A person need not have been convicted or even arrested to be added to a gang injunction list, and those on the list may be arrested, prosecuted, and incarcerated for violations of an injunction, as well as stopped and questioned for suspected violations. Youth Justice Coalition (2012) analysis of California’s database of alleged gang members found that 66 percent of those included are Latino. Of Latinos aged 20 to 24 in Los Angeles County, 3.5 percent were in the database, compared with 0.3 percent of their white peers.
Critics of injunctions have pointed to their disparate impact on blacks and Latinos, the related possibility that they violate the right to equal protection under the law or other civil liberties, and the difficulty of getting removed from the gang database or an injunction list (Castro, 2011; Wang, 2007; Caldwell, 2010; Crawford, 2009). They have also stated that the “safety zones” named under these injunctions are not the areas with the most gang crime, but those in or adjacent to higher income neighborhoods, white neighborhoods, and neighborhoods about to undergo gentrification (Barajas, 2007; Arnold, 2011).

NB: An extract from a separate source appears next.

Computed values

According to optB86b-vdW, full-Heusler Ba₂AuSb has a volume of 34.1 Å³/atom.

According to PBEsol, AlRhPdZn (F-43m) has a lowest optical-branch frequency at the BZ center (negative for an imaginary mode) of 166.0 cm-1.

At the PBEsol+DMFT level, VPd₃Se₄ (P4̄3m) (fixed VNi₃Se₄ cell) shows a maximum long-time d-shell magnetic moment in the paramagnetic phase of 0.306 μ_B, a largest instantaneous d-shell moment m_inst of 1.875 μ_B and a QP mass enhancement of 1.122.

Gang injunctions can lead to longer sentences for those named by injunctions than for others convicted of the same crimes. Under California law, those who commit crimes “in association with” gangs face terms of incarceration in addition to those for the offense itself, known as enhancements (Cal. Penal Code § 186.22). About 7 percent of people in a California prison are serving extra time due to a gang enhancement, and for almost half of them, that time is ten years or more (Alarcón, 2015). Over 90 percent of prisoners with gang enhancements are Latino or black.